If God is an idea or belief, we erect plenty of Gods and almost all of them bite the dust one day, simply because it is the nature of conditioned things or the same, dependent originations, to perish through change. For example, the "toddler me" has perished. I am an old dude now. Eventually, the old dude will perish. The hard part is to see what doesn't perish and follow this instead of our invented Gods.
The Gods we invent can, and generally do, get us into a lot of trouble, eventually. The God of "life should be fun," a God many today worship, is a troublesome God along with other Gods such as money, sexual pleasure, and gluttony, to name just a few Gods. Even the nations of the world erect Gods and fight wars on their behalf. There are even God wars, otherwise known as paradigm wars fought mainly among scientists.
To realize our true nature which is the unconditioned, pure Mind, we need to give up our Gods or better yet, surpass them. This can be represented as a kind of twilight of the Gods (or closer to Nietzsche's twilight of the idols). All these Gods, which live in our head, have to be transcended by way of seeing what is truly ultimate. Let's call it, the stuff these Gods are made of.

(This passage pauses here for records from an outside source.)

N 8.695 5.48 2.473
Si 7.641 0.825 2.677
N 6.766 9.801 2.814
B 0.495 3.165 2.945
B 0.65 1.099 3.044
Si 5.064 9.668 3.042
N 10.065 3.545 3.11
Si 3.225 7.172 3.1
H 0.922 7.539 3.206
C 2.071 0.499 3.334
N 2.822 5.404 3.281
N 1.794 8.029 3.415
C 7.371 7.195 3.54
N 4.555 8.181 3.711
N 10.499 0.9 3.998
B 8.525 6.096 4.018
N 5.22 0.228 4.114
Si 4.765 1.839 4.114
N 7.922 1.778 4.111
B 2.334 1.864 4.234
Si 9.522 2.372 4.217
C 1.501 3.159 4.206
Si 6.239 4.507 4.343
B 2.504 4.397 4.356
Si 1.602 9.412 4.399
Si 5.85 7.407 4.544
N 5.234 5.839 4.8
N 9.764 6.623 4.764
N 7.837 4.988 4.897
H 10.419 5.845 4.88
N -0.021 9.488 5.052
B 0.125 0.329 5.18
N 3.41 1.778 5.207
C 5.78 2.896 5.202
H 5.075 10.329 5.214
B 7.115 2.022 5.326
N 3.284 4.505 5.539
B 0.676 2.562 5.599
B 4.052 5.757 5.583
N 10.188 2.833 5.758
Si 10.19 7.909 5.831
N 2.556 9.391 5.839
Si 2.858 0.47 6.203
N 6.106 8.067 6.169
C 0.997 1.121 6.313
Si 4.319 3.463 6.422
B 7.958 5.14 6.368
N 7.772 1.452 6.497
B 7.502 7.699 6.518
N 8.669 8.56 6.62
C 3.71 6.77 6.676
N 0.701 7.564 6.857
Si 2.405 8.017 6.93
Si 9.116 2.537 7.031
B 5.05 7.509 6.99
N 7.658 6.379 7.126
N 8.144 3.96 7.234
H 0.543 6.653 7.293
N 5.239 4.684 7.367
N 3.959 0.228 7.518
B 7.225 1.143 7.793
N 3.561 2.781 7.861
B 4.298 5.737 8.001
Si 0.363 0.746 8.067
Si 6.629 3.979 8.079
Si 8.601 9.256 8.233
N 9.949 1.726 8.401
N 8.017 0.154 8.53
Si 4.577 1.527 8.468
N 5.201 7.147 8.463
N 2.956 8.607 8.542
C 6.294 2.162 8.552
N 10.212 9.6 8.615
B 2.765 10.065 8.604
Si 6.986 6.664 8.721
B 2.956 3.687 8.837
H -0.02 9.043 8.773
N 1.843 0.305 8.974
O 10.655 4.979 9.04
N 3.402 5.054 9.125
B 8.788 1.238 9.209
B 4.171 8.111 9.175
N 6.971 5.098 9.434
N 7.789 8.085 9.386
O 10.207 5.953 9.64
N 2.059 2.975 9.707
B 6.735 2.434 10.036
N 4.199 0.896 10.062
Si 2.518 1.36 10.135
N 8.096 1.983 10.295
H 1.522 3.518 10.374
B 6.007 4.778 10.457
B 3.742 5.101 10.541
N 4.458 8.539 10.528
N 5.931 3.399 10.911
N 5.035 5.773 10.869
Si 7.442 8.715 10.981
N 6.378 10.078 11.091
H 0.115 10.288 11.138
H 8.851 4.451 11.239
Si 4.68 10.164 11.178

For the adept who would surpass all Gods, to find the *stuff* from which they are composed, he or she must go the way of the parivrajaka, meaning a homeless wanderer, in this case, a wanderer with no Gods to worship. Only then is one truly homeless even when they live and work in the madding world of the 21st century. From this kind of life, the wanderer's tejodhatu samadhi will consume all the Gods in the element of spiritual fire (tejodhatu)—Something right out of Wagner’s opera, The Ring.